▶ **TASK INSTRUCTIONS**: For this task, retype the records below exactly.
Top of DATA SUPPLIED
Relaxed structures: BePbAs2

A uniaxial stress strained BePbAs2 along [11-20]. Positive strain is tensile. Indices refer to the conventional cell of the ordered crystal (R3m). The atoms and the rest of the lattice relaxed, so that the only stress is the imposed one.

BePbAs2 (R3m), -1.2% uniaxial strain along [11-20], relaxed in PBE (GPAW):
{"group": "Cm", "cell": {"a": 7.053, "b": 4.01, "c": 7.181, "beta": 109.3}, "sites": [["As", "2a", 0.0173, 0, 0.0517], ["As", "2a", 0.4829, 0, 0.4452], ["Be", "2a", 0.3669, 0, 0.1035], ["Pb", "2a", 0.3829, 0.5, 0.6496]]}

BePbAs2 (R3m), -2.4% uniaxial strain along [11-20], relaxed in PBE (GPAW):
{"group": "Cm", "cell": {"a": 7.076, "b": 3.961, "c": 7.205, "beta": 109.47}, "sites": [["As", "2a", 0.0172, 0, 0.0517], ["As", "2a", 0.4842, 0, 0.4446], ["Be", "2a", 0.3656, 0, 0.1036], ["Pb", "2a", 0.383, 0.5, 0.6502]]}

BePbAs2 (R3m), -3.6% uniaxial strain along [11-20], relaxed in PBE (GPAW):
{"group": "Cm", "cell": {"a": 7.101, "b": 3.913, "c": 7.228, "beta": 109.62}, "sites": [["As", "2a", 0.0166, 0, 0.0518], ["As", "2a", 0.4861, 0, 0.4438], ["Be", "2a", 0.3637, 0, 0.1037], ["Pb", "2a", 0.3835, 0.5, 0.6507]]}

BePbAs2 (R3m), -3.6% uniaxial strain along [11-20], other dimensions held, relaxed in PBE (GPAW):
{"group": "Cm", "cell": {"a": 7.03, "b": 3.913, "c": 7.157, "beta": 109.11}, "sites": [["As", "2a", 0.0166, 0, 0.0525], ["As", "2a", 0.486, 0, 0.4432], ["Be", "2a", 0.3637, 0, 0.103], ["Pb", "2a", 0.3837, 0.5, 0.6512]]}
Bottom of DATA SUPPLIED
▶ **PROBLEM SOLUTION**:
Relaxed structures: BePbAs2

A uniaxial stress strained BePbAs2 along [11-20]. Positive strain is tensile. Indices refer to the conventional cell of the ordered crystal (R3m). The atoms and the rest of the lattice relaxed, so that the only stress is the imposed one.

BePbAs2 (R3m), -1.2% uniaxial strain along [11-20], relaxed in PBE (GPAW):
{"group": "Cm", "cell": {"a": 7.053, "b": 4.01, "c": 7.181, "beta": 109.3}, "sites": [["As", "2a", 0.0173, 0, 0.0517], ["As", "2a", 0.4829, 0, 0.4452], ["Be", "2a", 0.3669, 0, 0.1035], ["Pb", "2a", 0.3829, 0.5, 0.6496]]}

BePbAs2 (R3m), -2.4% uniaxial strain along [11-20], relaxed in PBE (GPAW):
{"group": "Cm", "cell": {"a": 7.076, "b": 3.961, "c": 7.205, "beta": 109.47}, "sites": [["As", "2a", 0.0172, 0, 0.0517], ["As", "2a", 0.4842, 0, 0.4446], ["Be", "2a", 0.3656, 0, 0.1036], ["Pb", "2a", 0.383, 0.5, 0.6502]]}

BePbAs2 (R3m), -3.6% uniaxial strain along [11-20], relaxed in PBE (GPAW):
{"group": "Cm", "cell": {"a": 7.101, "b": 3.913, "c": 7.228, "beta": 109.62}, "sites": [["As", "2a", 0.0166, 0, 0.0518], ["As", "2a", 0.4861, 0, 0.4438], ["Be", "2a", 0.3637, 0, 0.1037], ["Pb", "2a", 0.3835, 0.5, 0.6507]]}

BePbAs2 (R3m), -3.6% uniaxial strain along [11-20], other dimensions held, relaxed in PBE (GPAW):
{"group": "Cm", "cell": {"a": 7.03, "b": 3.913, "c": 7.157, "beta": 109.11}, "sites": [["As", "2a", 0.0166, 0, 0.0525], ["As", "2a", 0.486, 0, 0.4432], ["Be", "2a", 0.3637, 0, 0.103], ["Pb", "2a", 0.3837, 0.5, 0.6512]]}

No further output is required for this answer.